Submitted by Kelaidis on Thu, 02/18/2010 - 06:41

I couldn't resist filling up all the posts on the genus and species Discussions: they were looking so bereft! And if one is to post a saxifrage, surely Saxifraga oppositifolia is the one: I am ashamed to say I am not currently growing this, although I have grown it superbly in Boulder and at the Gardens for decades on end (I once had a mat almost a square yard in extent!). This is a picture I took last July 8 (I think) on a high ridge far above Almaty in Kazakhstan on what may have been the most plant-packed day of my life (excepting, perhaps, a few days in the Andes or South Africa): never have I seen more choice new alpines than with Vladimir Kolbintsev, that most magnificent man and superb tour leader. This grew in vast mats on the rocks, near Thallycospermum, Paraquilegia microphylla, Cystocorydalis fedtschenkoi and Primula xanthobasis to drop a few names...None of the flowers on oppositifolia were widely open: although it was a chilly slightly cloudy day (it hailed)...perhaps a distinct variety?

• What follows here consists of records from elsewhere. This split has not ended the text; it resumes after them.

Computed values

a-SiO2 (4.1 OH/nm²), band of the Hf-N stretch of N bonded to two C and Hf (mixed with the rock of CH3 bonded to C; 2 modes per cell) at the reacting site after the step O-H* + O-Hf(NEtMe)3* → (O)2Hf(NEtMe)2* + HNEtMe (earlier: Hf(NEtMe)4 binds at O-H and loses NEtMe as HNEtMe), A_cell = 1.5 nm² by rev-vdW-DF2 (remark: not checked against measurements; one small patch, and a learned potential made the glass; the product may have lower forms) => IIR per cell (E ⊥ surface) 9.9 km/mol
[revPBE0+SOC] Ba2Ca4HfO8 [I4/mmm, #139] (remark: doubtful: the cell and its end members may not have kept one structure): energy of mixing from Ba6HfO8 and Ca6HfO8 in the Fm-3m structure = 134.4 meV/atom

First-principles data

As3Ga5Te3 (Cm, monoclinic), temperature: 750; r2SCAN; lattice thermal conductivity along c at 750 K by the Boltzmann equation in r2SCAN 3.19 W/(m K)
SrCaSn intermetallic (Pnma, orthorhombic), temperature: 750; r2SCAN+rVV10; lattice thermal conductivity along c at 750 K by the Boltzmann equation in r2SCAN 0.86 W/(m K)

Submitted by Hoy on Thu, 02/18/2010 - 12:40

I envy you your trip to Kazakhstan!
This S. oppositifolia is very different from those I know from here.

Submitted by Boland on Thu, 02/18/2010 - 16:36

The flowers are certainly not as open as those here...perhaps they simply were not fully open(?).  Our native form is more difficult in cultivation than European forms but we have one surviving in our new crevice garden...maybe after the 4 feet of snow melts this spring, it will grace me for another year!

Submitted by Lori S. on Thu, 02/18/2010 - 19:29

It does not seem so terribly different from this one though... although perhaps this one from Kananaskis Prov. Park, Alberta, was not open fully?  (The date was July 25th - quite late for these here, so you'd expect it to be fully open!) 
I do have to admit I rarely see this species in bloom - I guess we need to start hiking earlier (and perhaps reconcile ourselves to slogging through forest trails that are still snow-covered  :P) or get up to higher elevations!

Submitted by McGregorUS on Sat, 02/20/2010 - 04:28

Couldn't resist posting these images of Sax oppositifolia in England on Pen-y-ghent (3 April 2008). I think they are about the best I've seen in the wild. Plants there are quite varied - many are much paler than this. Hope someone might post pics of some of the north Norwegian forms which are quite lovely.